So I finished my wool quilt, named it “Moth Buffet”, drafted up the brief statement needed, re-read all the directions one last time, and sent in my entry with fingers X.
One of the entry requirements is that what’s visible on each side of the quilt must be at least 60% wool. I was pretty sure that by making the hanging sleeve out of the black coat fabric (70% wool) ensures the back side complies, but to be quite certain I added a couple of ~15cm black patches to the larger red (50%wool) sections. It’s an unusual layout for me, I know – but remember, both black and red fabrics came from unpicking two old wool coats, and the back is patched together from the most useful of what I had left.
It was quite fun to do, and I felt a bit naughty to be chopping into knitted woollen fabric.

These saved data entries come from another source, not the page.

Computed values

When ordered SnS0.5Se0.5 (space group Pmn21) ((010) plane strained biaxially by -1%) is calculated with LDA, the strain-induced change in total energy is 1.484 meV atom⁻¹ and the average in-plane stress (tensile positive) is -1.006 GPa. We ran GGA-PBEsol on a free-standing 2D crystal of ordered HfSe0.75S1.25 (isotropic in-plane strain of +1.2%) and found that its strain-induced change in total energy is 2.521 meV atom⁻¹ and its average in-plane stress σ2D (+ tensile, − compressive) is 1.082 N/m. We ran r²SCAN on VTa3O8 (space group P2/m) ((001) plane strained biaxially by +1%) (remark: doubtful) and found that its strain-induced change in total energy is 1.460 meV atom⁻¹ and its average in-plane stress (tensile positive) is 2.153 GPa. We ran PET-OMat-S (machine-learned potential) on MgO ((111) plane strained biaxially by -0.8%) and found that its strain-induced change in total energy is 1.502 meV atom⁻¹ and its average in-plane stress (tensile positive) is -3.131 GPa.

First-principles data

Task: estimate the r2SCAN result for the hexagonal Pd<sub>3</sub>Cu(0001) surface in #194 (11.1 Å thick layer).
Answer: work function φ 5.14 eV

Q: What does HSE06 give for a W<sub>Sc</sub> center (site 2 of 2) in monoclinic Sc<sub>6</sub>As<sub>5</sub>Te in #12 (on 1 of 18 sublattice sites)?
A: The average DOS within approximately ±0.4 eV of the Fermi level is 0.196 states/eV per atom.

Task: estimate the PBEsol result for tetragonal Cu<sub>8</sub>Se in #139 (remark: without LO-TO splitting).
Answer: highest-frequency Γ mode without LO–TO splitting 220 1/cm

Task: estimate the TASK result for the monoclinic NaO<sub>2</sub>Cl(100) surface in #15 (14.5 Å thick layer).
Answer: computed energy band gap 3.85 eV

Task: estimate the r²SCAN+rVV10 result for an In<sub>Sn</sub> center (next to 3 Se and 3 Te) in trigonal Pb<sub>4</sub>Sn<sub>2</sub>SeTe<sub>5</sub> in #156 (on 1 of 6 sublattice sites) (remark: doubtful: the moment doesn't fit the electron count, so bands are partly filled on this k-mesh).
Answer: total spin moment m<sub>s</sub> of the cell 0.778 Bohr magnetons and maximum spin magnetic moment on a single atom 0.162 Bohr magnetons

Task: estimate the HSE06 result for a Sn<sub>Sb</sub> center (10-fold site) in orthorhombic RbKAuSb in #38 (on 1 of 8 sublattice sites).
Answer: computed largest E<sub>g</sub> near the Fermi energy 0.572 eV, computed energy of the lowest unoccupied state relative to the highest occupied state 0.531 eV, total spin moment m<sub>s</sub> of the cell 1 Bohr magnetons and maximum spin magnetic moment on a single atom 0.183 Bohr magnetons

Q: What does PBEsol give for L12 TiPt<sub>3</sub> in #221?
A: The formation energy is -0.89 eV/atom.

Task: estimate the r²SCAN+SOC result for the (110) surface of Heusler TiPd2Al in Fm-3m (10.9 Å film).
Answer: work function φ 4.29 eV

Q: What does r2SCAN give for orthorhombic BaNb<sub>6</sub>ZnO<sub>9</sub> in #25 (dopant pair: middle)?
A: The average DOS within approximately ±0.4 eV of the Fermi level is 0.274 states/eV per atom.

Q: What does PBEsol give for a S<sub>O</sub> center in double perovskite Ba<sub>2</sub>LiOsO<sub>6</sub> (doped with 16.7% sulfur)?
A: The average DOS within approximately ±0.4 eV of the Fermi level is 0.541 states/eV per atom.

Q: What does HSE06 give for the orthorhombic CdHg<sub>4</sub>STe<sub>4</sub>(010) surface in #44 (11.3 Å thick layer)?
A: The computed direct band gap is 1.235 eV.

Q: What does HSE06 give for trigonal Sr<sub>2</sub>In in #157?
A: The average DOS within approximately ±0.4 eV of the Fermi level is 0.713 states/eV per atom.

Q: What does BEEF-vdW give for the tetragonal Co<sub>2</sub>Pt(110) surface in #139 (9.3 Å thick layer)?
A: The work function φ is 5.17 eV.

Task: estimate the LDA result for a neutral V<sub>S</sub> center (next to 3 W) in hexagonal NbW<sub>3</sub>S<sub>4</sub>Se<sub>4</sub> in #187 (36-atom supercell, referenced to the pure elements) (remark: doubtful: it includes the strain energy of another functional's geometry).
Answer: ΔE<sub>f</sub> 4.23 eV

Q: What does PBEsol give for monoclinic Mg<sub>2</sub>Zn<sub>4</sub>Se<sub>2</sub>S<sub>3</sub>Te in #8?
A: The formation energy is -0.84 eV/atom.

Q: What does HSE06 give for tetragonal Zr<sub>4</sub>NbN<sub>4</sub> in #87?
A: The average DOS within approximately ±0.2 eV of the Fermi level is 0.248 states/eV per atom.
Ag at the coherent Cu(111)/bilayer h-BN interface, Γ = 1/0.66 atoms/nm², 1:1 interface supercell, twisted by 0°, BN lattice strained 0.7% and 0.7% by RPBE+D4 (remark: the same calculation in r2SCAN missed its lab check; an idealized interface, with no sites tried inside the BN) => free-surface minus interface segregation energy per solute atom (Rice-Wang, negative = embrittling), with the solute on the Cu fracture surface -0.05 eV
the gas-phase dissociative ionization e⁻ + SiMeBr3 → SiBr3 + CH3⁺ + 2 e⁻ by CCSD(T)//ωB97X-D3(BJ) (remark: not checked against measurements) => thermochemical onset at 0 K 13.66 eV
ferroelectric LiTaO3 (R3c), interstitial As by r2SCAN with HSE06 band edges (remark: a lower state may be missing; an unsure finite-size correction; the host's gap is unsure; the guest may have taken a host atom's site) => trap level E_t − E_v (+5/+3) 2.62 eV, trap depth E_c − E_t (+5/+3) 2.81 eV
fluorosilicate glass (SiOF) with 7% F (modelled as Si36F8O68), one HF molecule by PBE0-D3(BJ) on r2SCAN+rVV10 geometries (remark: not checked against measurements; the glass is a bond-switching model; in some cells the gas only turns or shifts at the saddle) => median permeation activation energy E_P (5 cells, maximum along the most favorable pathway through the glass, measured from the free gas) 0.00 eV, migration barrier from the lowest-energy site to the highest saddle point on the most favorable path through the glass, median across 5 simulation cells 0.36 eV
w-Ga₀.₇₅Sc₀.₂₅N:Al with Al at 33.3% of cation sites, fully relaxed, single Ga₂₀Al₁₆Sc₁₂N₄₈ SQS by r2SCAN+rVV10 => calculated density 4.510 g/cc, effective polar phonon frequency perpendicular to the c axis 579 cm⁻¹, effective polar phonon frequency along the c axis 495 cm⁻¹
Al₀.₇₅Sc₀.₂₅N, layered hexagonal, buckling suppressed by constraint, La dopant on 8.33% of cation sites, fully relaxed, single Al₃₂Sc₁₂La₄N₄₈ SQS by r2SCAN+rVV10 => ECN of Al 4.3, mean interatomic distance from Al to its bonded neighbors 1.972 Å, ECN of La 4.8, mean interatomic distance from La to its bonded neighbors 2.343 Å, ECN of Sc 4.7, mean interatomic distance from Sc to its bonded neighbors 2.120 Å
isolated In atom on a suspended pristine GaSe monolayer, transition-state structure for through-plane migration across the sheet by r2SCAN+rVV10 => sheet distortion energy (E_dist) 3.37 eV
gaseous OEt⁺, singlet, rearranged, cation of: ethoxyl radical by ωB97X-D3(BJ) => shortest C–H interatomic distance 1.088 Å, r(C-C) 1.451 Å, shortest C–O interatomic distance 1.262 Å
amorphous In-Ga oxide (In:Ga = 2:1), In atom (bonded to 6 O at 2.07 to 2.62 Å), defect-free, quenched sample 1 by LAK on r2SCAN geometries (remark: such values missed their lab check, which had only other elements; a learned potential made the glass) => QCC C_Q for In-115 264 MHz
vacuum-separated HfO₂ (100) slab containing 6 cation planes and constructed from the tetragonal structure (space group P42/nmc), bare slab, Miller indices for a 3.6 × 3.6 × 5.2 Å cell by HSE06 on r2SCAN+rVV10 geometries (remark: not checked against measurements; the film left that phase as it relaxed, and what it became depends on the search; the k-mesh can miss a band edge) => E_vac − E_VBM averaged over both surfaces 6.68 eV, average electron affinity (EA) of the top and bottom surfaces 1.36 eV, calculated electronic band gap (counting any surface states) 5.32 eV
CsCl-type PdIn by TASK (remark: not checked against measurements) => ballistic-limit conductance per cross-sectional area, current crossing the (001) plane 0.836 ×10¹⁵ S/m², ballistic-limit conductance per cross-sectional area, current crossing the (110) plane 0.820 ×10¹⁵ S/m², ballistic-limit conductance per cross-sectional area, current crossing the (111) plane 0.852 ×10¹⁵ S/m², mean ballistic G/A, averaged over all planes 0.832 ×10¹⁵ S/m²
hydrolytic cleavage of the germanium–oxygen bond of the GeO₂ model compound GeCl₂(OH)-OGeH₃ by H2O in an aqueous medium, extra explicit H2O: 3, medium: pure water, mechanism: associative by r2SCAN-D4/SMD//B3LYP-D4 (remark: this method missed its lab check) => Gibbs free energy change at 25 °C on going from the separated reactants to transition state 4 (breaking of the Ge-O bond) 27.3 kJ/mol, G(product complex) − G(separated reactants) at 25 °C 10.1 kJ/mol
CH₃N(CH₃)CH₂C(CH₃)(O)O* dissociation to CH₃N(CH₃)CH₂C(CH₃)O* + O* at the (111) surface of copper by harmonic transition-state theory on optB88-vdW//rev-vdW-DF2 (remark: the same calculation in rev-vdW-DF2 missed its lab check on barriers) => log10 of the forward rate constant in s⁻¹ at 200 °C 10.3, log10 of the forward rate constant in s⁻¹ at 300 °C 10.8, log10 of the forward rate constant in s⁻¹ at 400 °C 11.2
α-aluminum(III) oxide, fluorine substitutional on oxygen, defect charge -1, off-center F resembling an interstitial next to a vacancy, scattering by free carriers excluded, 1e20 defects per cm³, mean over crystal directions by r2SCAN + T-matrix and Boltzmann transport (remark: this method missed its lab check on dopants that give free carriers; the defect's scattering is probably a little low) => relative reduction in κ_ph (300 K) 33 %, excess thermal resistivity at 300 K 13 m K/kW
bare Co(0001) slab, reaction Hf(NMe2)4 → C8H23HfN4* + H* (by C-H scission; Hf(NMe2)4 = tetrakis(dimethylamido)hafnium) at a full inhibitor layer of acetic acid (bound by AcOH → C2H3O2* + ½ H2; 6.8 per nm²), supercell area of 1.47 nm² by optB88-vdW//r2SCAN+rVV10 (remark: not checked against measurements; a product has no bond to the surface, and might desorb; the inhibitors move aside, over an unknown barrier) => E(adsorbed products) − E(separated reactants) 0.16 eV
gas-phase reaction MoO2Cl2 → MoO2Cl + Cl by PBE0-D3(BJ) => bond dissociation enthalpy, ΔH_298 411.9 kJ/mol, reaction entropy at 298 K and 1 bar 148 J/(mol K)
non-crystalline In-Ga oxide of metal composition In:Ga = 1:1, Ga atom (with a share of the trapped electrons; neighbours O at 1.86, 1.87 and 1.94 Å; nearest metal In at 2.53 Å; 2.6 Å from the defect) at interstitial H (charge -1; as a hydroxyl; nearest metals Ga at 2.6 Å, In at 2.6 Å, In at 2.6 Å, In at 2.7 Å and In at 3.2 Å) by HSE06 ΔSCF on r2SCAN geometries (remark: not checked against measurements; a learned potential made the glass; it may ionize in a larger cell; metals trap two of the electrons, and in HSE06 such forms are almost never as stable as charge +1; without the cell's charged background, about 0.2 eV higher per unit of positive charge) => Ga 2p core-level binding energy shift relative to the Ga average in the defect-free film -0.74 eV
loss of H⁻ from HOCH₂CH₂OH on gas-phase electron attachment to leave neutral HOCHCH₂OH, parent molecule: ethylene glycol by r2SCAN-D4//ωB97X-D3(BJ) (remark: not checked against measurements) => thermochemical onset at 0 K 3.06 eV
4H-carborundum, selenium substitutional on carbon, polytype 4H, site C_h, charge state 0, N_def = 1E20 cm^-3 by PBEsol (partly with r2SCAN force constants) + T-matrix and Boltzmann transport (remark: the same calculation in r2SCAN missed its lab check; from a small supercell, whose images affect the defect strongly) => mean inverse phonon lifetime at 2 THz from the defect mass difference alone 0.56 ns⁻¹, mean inverse phonon lifetime at 3 THz from the defect mass difference alone 3.7 ns⁻¹, mean inverse phonon lifetime at 4 THz from the defect mass difference alone 19 ns⁻¹, mean inverse phonon lifetime at 6 THz from the defect mass difference alone 270 ns⁻¹, mean inverse phonon lifetime at 8 THz from the defect mass difference alone 85 ns⁻¹, mean inverse phonon lifetime at 12 THz from the defect mass difference alone 69 ns⁻¹
adlayer of Cp on Si-terminated TaSi₂(101̄2), A = 2.04 nm² by rev-vdW-DF2 (remark: a forced packing, past saturation) => WF at 5.9 per nm² 3.96 eV, mean Bader partial charge summed over each adsorbate, at 5.9 adsorbates per square nanometer -0.69 e
bare Mo(110) slab, reaction MoO2Cl2 → MoOCl2* + O* at a full inhibitor layer of acetic acid (bound by AcOH → C2H3O* + O* + ½ H2; 3.9 per nm²), 1.54 nm² supercell, gas pressure 10 Pa by transition-state theory on optB88-vdW//r2SCAN+rVV10 (remark: not checked against measurements; its electronic state is in doubt; with estimated vibrations) => Arrhenius parameter E_a for the rate constant from the adsorbed state at 400 °C 0.13 eV, log10 of the rate constant from the adsorbed state in s⁻¹ at 400 °C 12.3, log10 k_r (reverse reaction, k_r in s⁻¹) at 400 °C 8.7, log10 of the forward rate per site in s⁻¹ at 400 °C, ignoring the reverse reaction 4.2
amorphous TiSi2O6, reaction Ti-O + H2O → Ti-OH + H-O of one molecule with one Ti-O bond, at one 1.79 Å bond picked as typical, with the attacked Ti bonded to 4 O, and the leaving O to 1 Si and 1 Ti at an angle of 165° to the bond, at the transition state by r2SCAN+rVV10 (remark: a learned potential made the glass; other bonds change too; the attacked bond doesn't fully break) => imaginary frequency (rest of the glass fixed) 207 cm⁻¹, distance between the attacked Ti and the leaving O 2.13 Å, interatomic distance from the attacked Ti center to the O of the reacting molecule 1.84 Å, r(O_mol···H_transferred) 1.78 Å, r(leaving O···transferred H) 1.00 Å
bimolecular oxidative-addition reaction between Rh(CH₂CHCH₂)(CO)(g) and SiH₄(g) producing RhH(CH₂CHCH₂)(SiH₃)(CO)(g) by PW6B95-D3(BJ)//ωB97X-D3(BJ) (remark: the same calculation in ωB97M-V missed its lab check on transition metals' reaction enthalpies; the bond is only partly broken in the product) => H(products) − H(reactants) at 298 K -123.1 kJ/mol
Si-Ge bond breaking by F⁻(aq) in SiGe modeled as a SiHF₂-GeH₃ cluster, microsolvated by 3 extra waters, 1 mol/L etchant, associative route by r2SCAN-D4/SMD//B3LYP-D4 (remark: this method missed its lab check; in ωB97M-V/SMD it lies below a neighboring minimum, so is no barrier from that side) => free energy of the second transition state (formation of the Si–O bond) relative to the isolated reactants at 25 °C 15.5 kJ/mol, Gibbs free energy change at 25 °C from the separated reactants to transition state 4 (in which 2 H transfers occur) -5.3 kJ/mol
W (wolfram) (Im3̄m), free-standing 1.12 nm thick (110) film, 5 ML thick by r2SCAN => relaxed interlayer spacing d_1,2 (layers numbered from the top) 2.160 Å, relaxed interlayer spacing d_2,3 (layers numbered from the top) 2.249 Å, relaxed interlayer spacing d_3,4 (layers numbered from the top) 2.249 Å
Cu2O (Pn-3m), N on O's site, in its lowest form at each charge by HSE06 (remark: the supercell may bias an open shell's anisotropy; not checked against measurements) => lowest principal elastic dipole moment at charge 0 (positive sign: defect expands the lattice) -2.3 eV, median of the three elastic dipole tensor eigenvalues for the defect with charge 0 (positive when the crystal tends to expand) -0.7 eV, P_1 in the 0 charge state (elastic dipole principal values ordered P_1 ≥ P_2 ≥ P_3, positive for dilatation of the crystal) -0.6 eV
amorphous mixed oxide of indium, gallium and zinc in the atomic proportions 10:1:1, O atom (neighbours In at 2.07 Å (which has 5 O), In at 2.10 Å (6 O), In at 2.16 Å (6 O)), defect-free, melt-quenched sample 2, broadened by 1 eV, energy scale aligned to the experimental peak of ZnO by r2SCAN with half a core hole (remark: such values missed their lab check; a learned potential made the glass) => O K-edge XANES onset energy at σ = 0.25 Mb 531.15 eV, O K-edge absorption centroid position in the 528–548 eV window 538.05 eV, O K-edge NEXAFS peak position (1st of 3) 533.7 eV, absorption peak position E_peak at the O K edge (peak 2 of 3) 536.0 eV, O K-edge absorption peak energy (3rd of 3 peaks) 539.4 eV
two-atom system of uncharged Se and Xe in free space, most stable electronic state found by scalar-relativistic r2SCAN => HOMO eigenvalue at an interatomic distance of 3.5 Å -5.84 eV
Ru(0001) surface with a 1/4 ML p(2×2) oxygen adlayer in hcp hollow sites, Cl atom (in ClGa; bonded to Ga) of reacted GaCl3 (split into ClGa (on Ru) and 2 × Cl (on Ru)), areal coverage of 0.99 per square nanometer by PBEsol ΔSCF on r2SCAN+rVV10 geometries (remark: its lab check passed, but had no case like this; other products may be lower) => Cl 2p3/2 binding energy (referenced to the Fermi level, calibrated to one measured line) 198.49 eV
bcc W(110) / 7 atomic planes of N-terminated rock-salt TiN(111) / fcc Cu(111) junction, lowest layer named first, shared in-plane supercell holding 10:9:12 surface cells, peak strain 2.2%, angle between close-packed rows across the lower interface 0°, across the upper 29° by r2SCAN (remark: an idealized interface) => net Bader charge per unit area of the lower W 10.9 e/nm², TiN net Bader charge per unit interface area -15.3 e/nm², Bader charge transfer per unit area, top Cu (positive when this Cu donates electrons) 4.4 e/nm²
the gas-phase dissociative electron attachment e⁻ + HfCl2(NH3) → HfCl2⁻ + NH3 by B2GP-PLYP-D3(BJ)//ωB97X-D3(BJ) (remark: not checked against measurements) => thermochemical onset at 0 K -0.52 eV
AlN(101̄0) slab with 9.7 HCl per nm² adsorbed on its originally bare surface, cell area 0.93 nm² by r2SCAN+rVV10 (remark: a rebuilt layer, which a real surface needn't reach; from a provisional projection) => average ICOHP of the H-N bonds for added H coordinated to 1 N -8.78 eV, mean H-N bond order (ICOBI) for added H bonded to 1 N 0.83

In my first post on this project I considered the role of wool in my background and why the mentality of “… but I don’t work with wool” had to be conquered.
When I was given those knitted samples, my first reaction was to unravel some of one and crochet or knit some elements to use on the work. However, my arthritic hands and lack of practice these last 30+ years soon made it obvious that approach would be needless torture. My needles these days are large hand sewing or machine ones, depending on the task at hand, and so I took a deep breath and cut into one knitted sample. The results were so exciting, the fabric unravelled beautifully, and there was no going back.
Unravelling this sample to knit, I abandoned that idea after just a few rows – but found the yarn easily separated out into 6 fine strands, and those turned out to be marvellous to stitch with.